My motivation for my work in the nonprofit sector and writing share a common theme; to work for racial equity, justice, and liberation. In my writing, however, I examine how the systemic issues I tackle in my work impact individuals on a personal and interpersonal level. In this story in particular, I wanted to highlight some of the hypocrisies inherent in Mari’s character and used her role as a non-profit executive to do this. There is this concept of the nonprofit industrial complex which criticizes the sector for obstructing social change. Mari, for example, is a non-profit leader who believes she is “woke” but still holds a paternalistic view on the ways in which she is “helping” others who are less privileged than her.
This story’s great strength is the way it integrates so many important themes. Work, friendship, family, womanhood, culture, language, romance, religion, and more. Was that your aim in writing this piece, or did these themes arise naturally as you began creating Mari, Delia, and their worlds?

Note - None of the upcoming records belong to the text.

Compound	Symmetry	Theory	Formation energy per atom [eV/atom]
RuZr4O8	P63/mmc	ML-r2SCAN meta-GGA	-3.01
Ba3MoN4	Pbca	ML-r2SCAN meta-GGA	-1.07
| compound | functional | remark | electron barrier from the first layer into the second [eV] |
|---|---|---|---|
| GaSb/Al0.3125In0.6875As heterojunction, (001) orientation, at the in-plane lattice constant of InP | ML-HSE06 + SOC | this method failed a lab check | -0.62 |
| Ga0.9375In0.0625As/Si0.28125Ge0.59375Sn0.125 heterojunction, (110) orientation, at the in-plane lattice constant of Si0.5Ge0.5 | ML-HSE06 + SOC | this method failed a lab check | -0.22 |
| GaAs/Ga0.75In0.25P heterojunction, (001) orientation, at the in-plane lattice constant of Al0.75Ga0.25P | ML-HSE06 + SOC | this method failed a lab check | 0.04 |
| Ge0.53125Si0.46875/Sn0.125Ge0.875 heterojunction, (001) orientation, at the in-plane lattice constant of Si | ML-HSE06 + SOC | this method failed a lab check | 0.06 |
| In0.0625Al0.9375Sb/In0.9375Al0.0625P on GaSb(001) | ML-HSE06 + SOC | this method failed a lab check | -0.89 |
| AlN/In0.125Al0.25Ga0.625N heterojunction, (0001) orientation, at the in-plane lattice constant of AlN | ML-HSE06 + SOC | this method failed a lab check | -1.55 |
| Ga0.75In0.25P/Al0.25In0.75P heterojunction, (001) orientation, at the in-plane lattice constant of GaAs | ML-HSE06 + SOC | this method failed a lab check | -0.04 |
| Ge/Al0.625Ga0.375P0.75Sb0.25 on GaAs(001) | ML-HSE06 + SOC | this method failed a lab check | -0.05 |
| GaSb/InP0.8125As0.1875 heterojunction, (110) orientation, at the in-plane lattice constant of GaSb | ML-HSE06 + SOC | this method failed a lab check | -0.72 |
| Hg0.3125Cd0.3125Mg0.375Se/GaAs0.1875Sb0.8125 on Al0.125Ga0.875Sb(001) | ML-HSE06 + SOC | this method failed a lab check | 0.36 |
| In0.4375Al0.3125Ga0.25Sb/Ga0.625Al0.375Sb heterojunction, (110) orientation, at the in-plane lattice constant of GaSb | ML-HSE06 + SOC | this method failed a lab check | 0.12 |
| AlAs/In0.5Al0.5As on GaAs0.75P0.25(001) | ML-HSE06 + SOC | this method failed a lab check | 0.02 |
| Al0.875Ga0.125As0.625P0.375/Si0.34375Ge0.65625 on GaP0.5625Sb0.4375(001) | ML-HSE06 + SOC | this method failed a lab check | -0.04 |
| In0.9375Al0.0625As0.875Sb0.125/Mg0.6875Hg0.3125Se heterojunction, (001) orientation, at the in-plane lattice constant of InP | ML-HSE06 + SOC | this method failed a lab check | 0.33 |
| In0.25Al0.3125Ga0.4375As0.6875Sb0.3125/Al0.0625In0.9375As heterojunction, (001) orientation, at the in-plane lattice constant of InAs | ML-HSE06 + SOC | this method failed a lab check | -0.51 |
| GaAs/In0.0625Al0.6875Ga0.25Sb on InP(001) | ML-HSE06 + SOC | this method failed a lab check | 0.64 |
| GaSb0.6875As0.3125/In0.6875Ga0.3125As0.75Sb0.25 heterojunction, (001) orientation, at the in-plane lattice constant of In0.625Al0.375As | ML-HSE06 + SOC | this method failed a lab check | -0.56 |
| GaSb0.4375As0.5625/Ga0.6875Al0.3125As heterojunction, (001) orientation, at the in-plane lattice constant of In0.125Ga0.875P | ML-HSE06 + SOC | this method failed a lab check | 0.17 |
| In0.3125Ga0.6875As0.75Sb0.25/Al0.625Ga0.375As0.5Sb0.5 heterojunction, (001) orientation, at the in-plane lattice constant of InAs | ML-HSE06 + SOC | this method failed a lab check | 0.90 |
| Ga0.9375In0.0625N/GaN heterojunction, (0001) orientation, at the in-plane lattice constant of In0.0625Al0.9375N | ML-HSE06 + SOC | this method failed a lab check | 0.20 |
| AlSb/In0.375Al0.625P0.125Sb0.875 heterojunction, (001) orientation, at the in-plane lattice constant of In0.75Al0.25As | ML-HSE06 + SOC | this method failed a lab check | 0.01 |
| Ga0.375In0.625P/Al0.875In0.125As heterojunction, (110) orientation, at the in-plane lattice constant of InAs | ML-HSE06 + SOC | this method failed a lab check | 0.59 |
| In0.1875Ga0.8125As/Ge0.96875Sn0.03125 on Si0.5625Sn0.4375(110) | ML-HSE06 + SOC | this method failed a lab check | -0.04 |
| In0.25Al0.75As0.375P0.625/Ga0.1875Al0.8125As heterojunction, (001) orientation, at the in-plane lattice constant of GaAs | ML-HSE06 + SOC | this method failed a lab check | 0.16 |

Approximate values from a learned model for real and hypothetical materials

## 1L-MoSi2N4 on a Ni(111) electrode
ML-r²SCAN+rVV10 results
work of separation without relaxation: 0.5 J m-2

Surrogate-model predictions for known or invented materials (not first-principles results).

Calculations on a Ni2Si(100) contact to Zr3GeO8(001) with ML-r²SCAN+rVV10 with HSE06 band edges (remark: this method failed a lab check) yield an electron barrier height of 1.5 eV.
With ML-r²SCAN, we obtain for a (10-2)-oriented surface of Fe5 Hf1 P3 (P21/m, no. 11) an E_vac − E_F of 4.2 eV.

Output of a DFT surrogate for possibly hypothetical materials:

[ML-r²SCAN+rVV10] P42/mnm RuO2(100) on P63mc InN(11-20) (remark: this method failed a lab check): work of separation per unit area = 1.48 J m⁻²
[ML-r2SCAN meta-GGA] BaMg2Ni9 (10-14) surface [R-3m, No. 166]: electron work function = 3.36 eV
[ML-HSE06 hybrid DFT] K6Na2PuTh3O12 [C2/c], Th vacancy (remark: further charges may be stable): charge-state transition level (-/0) referenced to the VBM = 1.18 eV
[ML-HSE06 hybrid DFT] Ca3Ge4 [P63/m, No. 176], Ti incorporated on the Ge sublattice (TiGe) (remark: further charges may be stable): charge-state transition level (-/0) referenced to the VBM = 0.48 eV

crystal; space group; system; method; remark; result
monoclinic Li2Al4Te7; C2; -; ML-r2SCAN meta-GGA; -; compression modulus 27.2 GPa
Zn (0001) deposited on NaTaO3 (001); -; -; ML-r²SCAN+rVV10 with HSE06 band edges; -; Ec − EF at the interface 0.13 eV
triclinic C12H13N3O5; P-1; -; ML-r²SCAN+rVV10; -; formation enthalpy -0.26 eV/atom
trigonal Ti2Ag3Au3S4O4; P31m; -; ML-PBEsol with spin–orbit coupling; -; room-temperature resistivity 62 uOhm cm
orthorhombic CaSnO3 (001) covered by cubic Ca3PN (110); -; -; ML-r²SCAN+rVV10; this method failed a lab check; work of separation 1.38 J/m2
melt-quenched amorphous Nb0.75P0.25Ox; -; -; ML-r²SCAN+rVV10; a learned potential made the glass; formation energy per atom -2.71 eV/atom
P4/nmm LiOH(001) on P2/c InNbO4(010); -; -; ML-r²SCAN+rVV10 with HSE06 band edges; -; barrier height for holes going from LiOH to InNbO4 -0.37 eV
hexagonal Lu6ZrCu2Os2O11; P-6c2; for T = 300 K; ML-r2SCAN meta-GGA; -; isotopically pure lattice thermal conductivity 4.1 W/(m·K)
Mg3Sc2AlAuSe8; Cmc21; -; ML-r²SCAN+rVV10; -; electron effective mass 1.08 m0
Pt (001) deposited on VN (110); -; -; ML-r²SCAN+rVV10; this method failed a lab check; work of separation 3.66 J/m2
monoclinic Sr2Rh3PdGa4; Cc; -; ML-r2SCAN meta-GGA; -; estimated energy gap 0.00 eV
tetragonal Hf3RuCu2; P4/mmm; -; ML-r2SCAN meta-GGA; -; plasma energy 3.90 eV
Pt5S4Se (P42/m), 300 K; ML-r2SCAN+rVV10; isotopically pure lattice thermal conductivity 43 W/mK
Within ML-r2SCAN, HfC on top of GaP(110) is found to have an interfacial energy per unit area (γ_int) of 0.72 J m-2.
Properties predicted by machine learning for possibly hypothetical materials:

ML-r2SCAN+rVV10 predicts that CuTeSeCl (space group P21/c) (at 300 K) has a lattice contribution to thermal conductivity in the isotopically pure limit of 1.39 W/m·K.

ML-r2SCAN gives AlBiTeO6 (space group P-6c2) (at T = 300 K) a lattice contribution to thermal conductivity in the isotopically pure limit of 7.4 W/m·K.

ML-r2SCAN gives Hf3CO4 (space group Cmcm) (temperature: 300) a κL (avg., isotopically pure, 300 K, r2SCAN-BTE) of 14.7 W/m·K.

ML-r2SCAN gives C9H16O3 (space group R-3m) a κL (avg., isotopically pure, 300 K, r2SCAN-BTE) of 1.67 W/m·K.

ML-r2SCAN+rVV10 predicts that CdAlBr4 (space group P-1) (at 300 K) has a lattice contribution to thermal conductivity in the isotopically pure limit of 0.49 W/m·K.

ML-r2SCAN+rVV10 predicts that YGa3Sb4 (space group P-43m) (at T = 300 K) has a lattice contribution to thermal conductivity in the isotopically pure limit of 4.3 W/m·K.

ML-r2SCAN predicts that Al48Ge11SiO96 (space group C2/m) has a κL (avg., isotopically pure, 300 K, r2SCAN-BTE) of 23.1 W/m·K.

ML-r2SCAN gives SnAu2SrS4 (space group I222) (at T = 300 K) a lattice contribution to thermal conductivity in the isotopically pure limit of 0.95 W/m·K.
# Predictions of a model fitted to DFT for known or invented materials

We ran ML-HSE06+D3 on Ge6BAsW3O18 (P-1, triclinic) and found that its estimated energy gap is 2.56 eV.

When ordered SrCaHf0.5Zr0.5O4 (Pbam, orthorhombic) is calculated with ML-PBE0, the estimated energy gap is 5.98 eV.

We ran ML-G0W0 with spin-orbit coupling on Na2GaSbSe4 (C2, monoclinic) and found that its estimated energy gap is 2.15 eV.

We ran ML-hybrid DFT (HSE06) on Ag4In3Sb(SeO4)8 (C2/m, monoclinic) and found that its estimated energy gap is 2.73 eV.

We ran ML-hybrid DFT (HSE06) on Mg3Be4Al2Ga2Te13 (Pm, monoclinic) and found that its estimated energy gap is 1.57 eV.

We ran ML-hybrid DFT (HSE06) on Cs3Re2NCl10 (I4/mmm, tetragonal) and found that its estimated energy gap is 2.05 eV.

When Li4InTaO6 (C2, monoclinic) is calculated with ML-hybrid DFT (HSE06), the estimated energy gap is 5.62 eV.

When CsBeGaSb2 (I-4m2, tetragonal) is calculated with ML-hybrid DFT (HSE06), the estimated energy gap is 0.29 eV.

We ran ML-GW (G0W0 from r2SCAN) on (NH4)8Ga(TeBr6)3Br6 (Pm-3m, cubic) and found that its estimated energy gap is 1.80 eV.

When K3AuSe13 (P2/c, monoclinic) is calculated with ML-hybrid DFT (HSE06), the estimated energy gap is 1.42 eV.

When Zr6Ni5Ir10 (R32) is calculated with ML-hybrid DFT (HSE06), the estimated energy gap is 0.00 eV.

When Ca2Zn3O5 (Cm) is calculated with ML-hybrid DFT (HSE06), the estimated energy gap is 3.10 eV.

When BeMn2Sb2 (I41/acd, tetragonal) is calculated with ML-hybrid DFT (HSE06), the estimated energy gap is 0.47 eV.

We ran ML-hybrid DFT (HSE06) on Nb2PdSn (P21/m) and found that its estimated energy gap is 0.00 eV.

We ran ML-hybrid DFT (HSE06) on Ti2Cu2SnSb (I-42d) and found that its estimated energy gap is 0.00 eV.

When ScIrS3 (R-3m, rhombohedral) is calculated with ML-hybrid DFT (HSE06), the estimated energy gap is 1.77 eV.

We ran ML-hybrid DFT (HSE06) on La12W4O25Cl10 (P1, triclinic) and found that its estimated energy gap is 4.22 eV.

When NiPt4Rh4O (P-3m1, trigonal) is calculated with ML-hybrid DFT (HSE06), the estimated energy gap is 0.00 eV.

We ran ML-hybrid DFT (HSE06) on Ce3O4I (Cmcm, orthorhombic) and found that its estimated energy gap is 2.73 eV.

When Cd2BeTe2O (Cmc21, orthorhombic) is calculated with ML-hybrid DFT (HSE06), the estimated energy gap is 1.72 eV.

When Zr14SiGe7B2C2 (I-4m2) is calculated with ML-hybrid DFT (HSE06), the estimated energy gap is 0.00 eV.

We ran ML-hybrid DFT (HSE06) on C9H3Cl3Br4O5 (P21, monoclinic) and found that its estimated energy gap is 4.48 eV.

When CsZn2GaTe4 (C2221, orthorhombic) is calculated with ML-DD-r2SCANH with spin-orbit coupling, the estimated energy gap is 2.02 eV.

We ran ML-hybrid DFT (HSE06) on CdIn6Cl8 (R-3) and found that its estimated energy gap is 3.18 eV.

ML estimates for possibly hypothetical materials (not first-principles results).

| Compound | Symmetry | Method | Energy of cohesion [eV/atom] |
|---|---|---|---|
| Al4Zn6Co5Ni5 | P4/mmm | ML-r²SCAN | 3.78 |
| Nb5Si | Cmmm | ML-r²SCAN | 6.37 |
| ordered Hf1.5Zr0.5TiSn | Pmmm | ML-r²SCAN | 5.42 |
| MoGdS4Cl | C2/m | ML-r²SCAN | 4.63 |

Q: What does ML-DFT (r2SCAN) give for the Ca–Ba exchange defect in Ba1 Ca1 O6 Re1 Sr1 (C2/c) (charge: 0)?
A: The energy to exchange two nearby atoms is 1.63 eV.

Crystal, Symmetry, Theory, Plasma frequency [eV]
Sr2Pd3GaAl4, P-43m, ML-r2SCAN meta-GGA, 4.90
Mn2BiZn2, P3121, ML-r2SCAN meta-GGA, 2.31
GaZn₂Pt, P6₃/mmc, ML-r2SCAN meta-GGA, 6.34
In₃AuY₃Ge₂, P6̄2m, ML-r2SCAN meta-GGA, 3.51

Predictions of a model fitted to DFT (not simulated directly).

triclinic Cl₄F₇H₂K₃OPb₄ [P1], (001) facet
functional: ML-r2SCAN
surface energy σ: 0.20 J/m^2

orthorhombic In₂S₄Sn [Cmcm], (001) facet
functional: ML-r2SCAN
surface energy σ: 0.24 J/m^2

Task: estimate the ML-DFT-r2SCAN result for amorphous B46Zr30H17N7 at 1.614 g/cm³ (remark: a learned potential made the glass).
Answer: DC dielectric constant 14.1

Q: What does ML-r2SCAN+rVV10 give for Sn4As3 in Pbam, orthorhombic?
A: The ΔE_f is -0.04 eV per atom.

Task: estimate the ML-DFT-r2SCAN result for BaMg3Fe2Nb2O12 in P42nm, tetragonal.
Answer: B_0 165 GPa

Q: What does ML-DFT-r2SCAN give for Ti3Ga in Pm-3m, cubic?
A: The plasma frequency ω_p is 2.96 eV.

Q: What does ML-DD-RSH-CAM give for an aluminum atom occupying a magnesium lattice site in Li2MgSnSe3S in Cm, monoclinic (remark: further charges may be stable)?
A: The ε(0/-1) − E_v is 3.20 eV.

Task: estimate the ML-DFT-r2SCAN result for La5Pt2Bi5 in P-3m1, trigonal.
Answer: plasma frequency ω_p 1.55 eV

Q: What does ML-r2SCAN with HSE06 band edges give for Ag on Cu's site in CuGePS in R3m (remark: further charges may be stable)?
A: The ε(+1/0) − E_v is 0.13 eV.

Task: estimate the ML model of a dielectric-dependent hybrid+SOC result for the silver niobate/lanthanum gallate heterojunction (substrate: SrTiO3(001)) (remark: this method failed a lab check).
Answer: conduction band step from AgNbO3 to LaGaO3 2.60 eV

Task: estimate the ML-r2SCAN with HSE06's shift result for amorphous Ta71Nb23Si6 oxide (remark: a learned potential made the glass; this method failed a lab check).
Answer: predicted E_Tauc 4.45 eV

Q: What does ML-DFT-r2SCAN give for NaAg3Sc4S8 in P-1?
A: The electron band mass is 1.13 mₑ.

Q: What does ML-r2SCAN+rVV10 give for osmium(0001)/zirconium nitride (110) (remark: this method failed a lab check)?
A: The ideal work of separation (W_sep) is 3.99 J m-2.

Task: estimate the ML-PBE0 result for perovskite DyGaO3.
Answer: high-frequency relative permittivity 3.98

Task: estimate the ML-r2SCAN+rVV10 result for Bi(0001) on Ta-ended Ta2N(10−11) (ε-Fe2N structure) (remark: this method failed a lab check).
Answer: ideal work of separation (W_sep) 2.45 J m-2

Task: estimate the ML-HSE06+SOC result for the In0.25Ga0.75As/In0.625Al0.1875Ga0.1875As heterojunction (substrate: In0.25Ga0.75As(001)) (remark: this method failed a lab check).
Answer: conduction band step from In0.25Ga0.75As to In0.625Al0.1875Ga0.1875As 0.01 eV

Task: estimate the ML-DFT-r2SCAN result for Ti9Mn6Sn5O35 in P21, monoclinic.
Answer: predicted E_g 0.64 eV

Q: What does ML-r2SCAN with HSE06's shift give for amorphous Si55Ti25Mg20 oxide (remark: a learned potential made the glass; this method failed a lab check)?
A: The predicted E_Tauc is 4.57 eV.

1. Mo3P4O14(010) (P-1, triclinic): ML-r2SCAN γ_surf 0.83 J/m^2
2. YGaMn(10-11) (P63/mmc, hexagonal): ML-r2SCAN γ_surf 1.35 J/m^2
3. Ta3Se(103) (P4/mmm, tetragonal): ML-r2SCAN γ_surf 1.17 J/m^2
4. Th4La3N7(21-31) (R3, rhombohedral): ML-r2SCAN γ_surf 1.23 J/m^2
5. TiY8 (I4/mmm), (211) surface: ML-r2SCAN γ_surf 1.05 J/m^2
6. Fe2GeS4(110) (I-42m, tetragonal): ML-r2SCAN+rVV10 γ_surf 0.68 J/m^2
7. Ba30Si2Sb9N8(10-1) (C2/m, monoclinic): ML-r2SCAN+rVV10 γ_surf 0.51 J/m^2
8. Ni4MgSb2(112) (I4/mcm, tetragonal): ML-r2SCAN+rVV10 γ_surf 1.25 J/m^2
9. MnLaSi(101) (Pnma, orthorhombic): ML-r2SCAN γ_surf 0.98 J/m^2
10. Ba6Lu2Se3O18 (Immm), (001) surface: ML-r2SCAN γ_surf 0.84 J/m^2
11. Hf3Sc3Ta4Ti2N12 (P6/mmm), (20-21) surface: ML-r2SCAN γ_surf 2.34 J/m^2
12. GdTlSe2(10-11) (P63/mmc, hexagonal): ML-r2SCAN γ_surf 0.45 J/m^2
13. Gd2Al15Si21Pd4 (Imm2), (010) surface: ML-r2SCAN γ_surf 1.12 J/m^2
14. Sc8Sr3Ba9Se28(103) (I4/mmm, tetragonal): ML-r2SCAN γ_surf 0.48 J/m^2
15. Cu3LaCa2Si3(11-21) (P-6m2, hexagonal): ML-r2SCAN γ_surf 1.04 J/m^2
16. SnCs2(010) (Cmcm, orthorhombic): ML-r2SCAN+rVV10 γ_surf 0.16 J/m^2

Within ML-r²SCAN+rVV10, amorphous Ti69Cu31 oxide (remark: a learned potential made the glass) is found to have a density of 4.38 g/cm³.
I4/m Nb4N5(001) on Fm-3m NaBr(100) was studied in ML-r²SCAN+rVV10 (remark: this method failed a lab check), where its work of separation equals 0.48 J/m².
NaSr2Ge3O8(OH) (P-1) was studied in ML-r2SCAN, where its predicted band gap equals 4.16 eV.
Within ML-r²SCAN+rVV10, the cubic double perovskite Ba2ZnWO6(331) surface is found to have an ionization energy of 5.35 eV.
The (411) surface of RbHCl2 (I4/mcm) was studied in ML-r2SCAN, where its ionization energy equals 6.94 eV.
Within ML-r2SCAN, Be3(PO4)2 (R-3m, #166) is found to have an electronic permittivity of 2.69.
Li3Sb17Te27 (P1, #1) was studied in an ML model of an optimally tuned hybrid with spin-orbit coupling, where its predicted band gap equals 0.44 eV.
Within ML-PBEsol, the Zr5Si4(01-15) surface (R-3m, #166) is found to have a work function of 3.87 eV.
Within ML-r2SCAN, the interface between Ta3Ni and a-Al2O3, interfacial oxygen 4.5 nm⁻² (remark: a learned potential made the glass) is found to have a unrelaxed work of separation of 2.49 J/m².
monolayer MoS2 on Nb(110) was studied in ML-r²SCAN+rVV10, where its unrelaxed work of separation equals 2.29 J/m².
Within ML-r2SCAN, the LaPd2Zn4(101) surface (P42/mnm, #136) is found to have a surface energy of 1.19 J/m2.
non-crystalline GeTeSe (atomic ratio Ge:Te:Se = 32:51:17) was studied in ML-r²SCAN+rVV10 (remark: a learned potential made the glass), where its density equals 5.12 g/cm³.
the TiFe3Sn2(0001) surface (P63/mmc, #194) was studied in ML-RPBE, where its adsorption energy of C by RPBE equals 2.02 eV.
the a-SiO2/a-HfO2 interface with Ta–W oxide interlayer (cation ratio 75:25) was studied in ML-r2SCAN (remark: a learned potential made the glass; this method failed a lab check; the HfO2 is largely crystalline), where its threshold shift equals -0.226 V.
Y11NbF36 (P1) was studied in ML-r²SCANh, where its formation energy equals -3.92 eV/atom.
a NiB contact to BAs(001) was studied in ML-r2SCAN, where its interface energy equals 1.16 J/m².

Formula & Space group & Theory & Remark & Result \\
\hline
YRh$_{4}$Ge & #123 & ML-r²SCAN & - & shear modulus G 73 GPa \\
amorphous Ta70B21Ca9 oxide & - & ML-r2SCAN+rVV10 & a learned potential made the glass & ΔE$_{f}$ -2.96 eV atom⁻¹ \\
Ir$_{2}$MoO$_{7}$ (201) & #2 & ML-r2SCAN+rVV10 & - & specific surface energy 1.37 J/m² \\
glassy GeTeS (atomic ratio Ge:Te:S = 24:36:40) & - & ML-r2SCAN+rVV10 & a learned potential made the glass & ΔE$_{f}$ -0.12 eV atom⁻¹ \\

- Ir6Sr2N8Br3 [P-1, #2]: ML-r2SCAN E_f -0.39 eV per atom
- NiAs2Ge (112) [P4/mmm, #123]: ML-PBEsol WF 4.71 eV
- amorphous Hf0.6Sc0.4O1.8 on GaN: ML-r²SCAN with hybrid band edges (remark: a learned potential made the glass; this method failed a lab check) conduction band offset (Hf0.6Sc0.4O1.8 relative to GaN) 1.82 eV
- TiTaBi2 [Cmce, #64]: ML-r²SCAN+rVV10 E_f -0.12 eV per atom
- RaAs2O4 [P21/c], (20-1) surface: ML-r2SCAN ionization potential (IP) 5.41 eV
- amorphous B0.87Hf0.13O1.57: ML-r²SCAN+rVV10 (remark: a learned potential made the glass) density (d) 2.97 g/cc
- Nb(110)/delafossite-structured PtCoO2(11−20) stack: ML-r²SCAN+rVV10 (remark: this method failed a lab check) work of separation 4.31 J/m^2
- Pt3Ta/amorphous SiO2: ML-r2SCAN (remark: a learned potential made the glass) unrelaxed interfacial separation energy per unit area 0.63 J/m^2
- U2RuGa8 (110) [P4/mmm, #123]: ML-RPBE adsorption energy of CO calculated with the RPBE functional -1.18 eV
- Na3Sr [Cmcm, #63]: ML-r2SCAN estimated band gap 0.00 eV
- amorphous Ti0.8Ta0.2O2.1 on InGaAs2: ML-r²SCAN with hybrid band edges (remark: a learned potential made the glass; this method failed a lab check) conduction band offset (Ti0.8Ta0.2O2.1 relative to InGaAs2) 1.54 eV
- Y2CuTe4 [Fd-3m, #227]: ML-r2SCAN estimated band gap 0.00 eV
- Au3Ta on amorphous ZrO2 with 2 O/nm² between them: ML-r2SCAN (remark: a learned potential made the glass; this method failed a lab check) metal gate effective work function 4.55 eV
- Tl(10-10)/monolayer arsenene junction: ML-r²SCAN+rVV10 unrelaxed separation energy per unit area 0.42 J/m^2
- crystalline CuZrN2/amorphous HfO2, with 4.5 interfacial O atoms per nm²: ML-r2SCAN (remark: a learned potential made the glass; this method failed a lab check) metal gate effective work function 4.48 eV
- LiSr4Tm3O8 [P63/mmc]: ML-r2SCAN electron-phonon resistivity at 300 K 42.5 uOhm cm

Mn-Cr-Al compound Mn2Cr3Al3 [Immm] by ML-r2SCAN → Drude plasma frequency 2.36 eV
YPdGa2Al4 [P4/mmm] by ML-r2SCAN → Drude plasma frequency 4.48 eV
Nb2Co3Te8Mo2Se8 [P422] by ML-r2SCAN+rVV10 → Drude plasma frequency 1.12 eV
Ni-Pt-Ga compound NiPtGa4 [P4/mmm] by ML-r2SCAN → Drude plasma frequency 7.71 eV
CuPt2As4 (copper platinum arsenide) [C2/m] by ML-r2SCAN → Drude plasma frequency 4.45 eV
La-Mn-In-Ag compound La6MnIn3Ag2 [I222] by ML-r2SCAN → Drude plasma frequency 1.95 eV
Zr-Ni-Zn compound Zr4Ni2Zn5 [Pmm2] by ML-r2SCAN → Drude plasma frequency 3.12 eV
Cu4Ni5 [I-43m] by ML-r2SCAN → Drude plasma frequency 4.59 eV
TaCu2Ge4Pt4Rh [P-4m2] by ML-r2SCAN → Drude plasma frequency 3.60 eV
La-Mg-Ga compound La3Mg2Ga [Cmmm] by ML-r2SCAN → Drude plasma frequency 2.67 eV
Ta-Mn-Fe compound Ta4MnFe [P4/mmm] by ML-r2SCAN → Drude plasma frequency 4.74 eV
Zn-Zr-Pd compound Zn2ZrPd8 [P1] by ML-r2SCAN → Drude plasma frequency 3.31 eV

KCaMg4BeH20Os3 (P21/m) by ML-r²SCAN → εs 12
LaNi3 contact on β-Ga2O3 (100) by ML-r2SCAN with HSE06 band edges (remark: this method failed a lab check) → n-type SBH 0.1 eV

Learned estimates of DFT results for known or invented materials (not simulated directly)

PrAlO3(01-12) [R-3c] on CaHBr(001) [P4/nmm] was studied in ML-r2SCAN+rVV10 (remark: this method failed a lab check), where its separation work equals 0.4 J m⁻².

monoclinic LaBi3 (P21/m) was studied in ML-PBEsol + spin-orbit coupling, where its intrinsic resistivity at 300 K equals 85 μΩ-cm.

rhombohedral Ta12Pt2Rh4Au3 (R-3m) was studied in ML-r2SCAN, from the Fermi surface, where its directionally averaged Drude plasma energy equals 2.7 eV.

tetragonal MnAlCl4 (P-42c) was studied in ML-HSE, where its optical permittivity ε_opt equals 2.8.

Within ML-r2SCAN+rVV10, a ZrN(100) contact to monolayer PdSe2 is found to have an unrelaxed W_sep of 3.0 J m⁻².

O vacancy hopping in cubic Lu2Zr2O7 (Fd-3m) (ion charge: -2, path: the easiest) was studied in ML-HSE06 on a learned potential's paths, where its migration energy ΔE_m equals 0.6 eV.

amorphous Si0.41Sb0.13Se0.46 was studied in ML-r2SCAN+D3 (remark: a learned potential made the glass), where its formation energy equals -0.2 eV atom⁻¹.

TiAl on 4H-SiC(000-1) was studied in ML-r2SCAN with HSE06 band edges (remark: this method failed a lab check), where its Schottky barrier to the conduction band equals 0.9 eV.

Which came first?
The story originated from the themes. The relationship between Mari and Delia became the springboard to explore both their commonalities and differences as two Latinas who in part are bonded by family, womanhood, and religion, yet also have divergent experiences and perspectives that stem from their various identities related to class, citizenship, and language. Mari’s insecurities and contradictions are reflected back to her through her relationship with her housekeeper Delia who shares her ethnic identity but lacks Mari’s class and citizenship privilege.
We know you’re working on your first novel—tell us about it! Does “Como La Flor” lay the groundwork for or play a part in it at all, or is it totally unrelated? Does it contain any similar themes?
Battle at St. Martha’s is a coming of age story of Felicity Campos, a privileged, ambitious brown girl who battles the daily microaggressions of private school life while struggling to find self-acceptance. Her Spanish is limited to pet names and swear words and she doesn’t consider herself different until she meets her new classmates, the “Legacy Girls” at St. Martha’s Academy. As a middle-class “coconut,” she struggles to connect with both her Mexican background and prep school culture. The novel shares similar themes of racial authenticity and ambivalence with “Como La Flor” but from an adolescent perspective of a young women struggling to define herself on her own terms as she experiences the pressure of different identities projected on her. Felicity, in essence, could be a younger version of Delia.
If “Como La Flor” had a playlist, what songs would be on it? In addition to the obvious, of course!
Definitely some breakup and single girl anthems in addition to some odes to the California cannabis lifestyle. “Sorry” by Beyonce, “Independent” by Webbie, “Beverly Hills” by Weezer, “Best Life” by Cardi B, “I Get So Lonely” by Janet Jackson, and “Sativa” by Jhene Aiko…you can check out the full list on Spotify.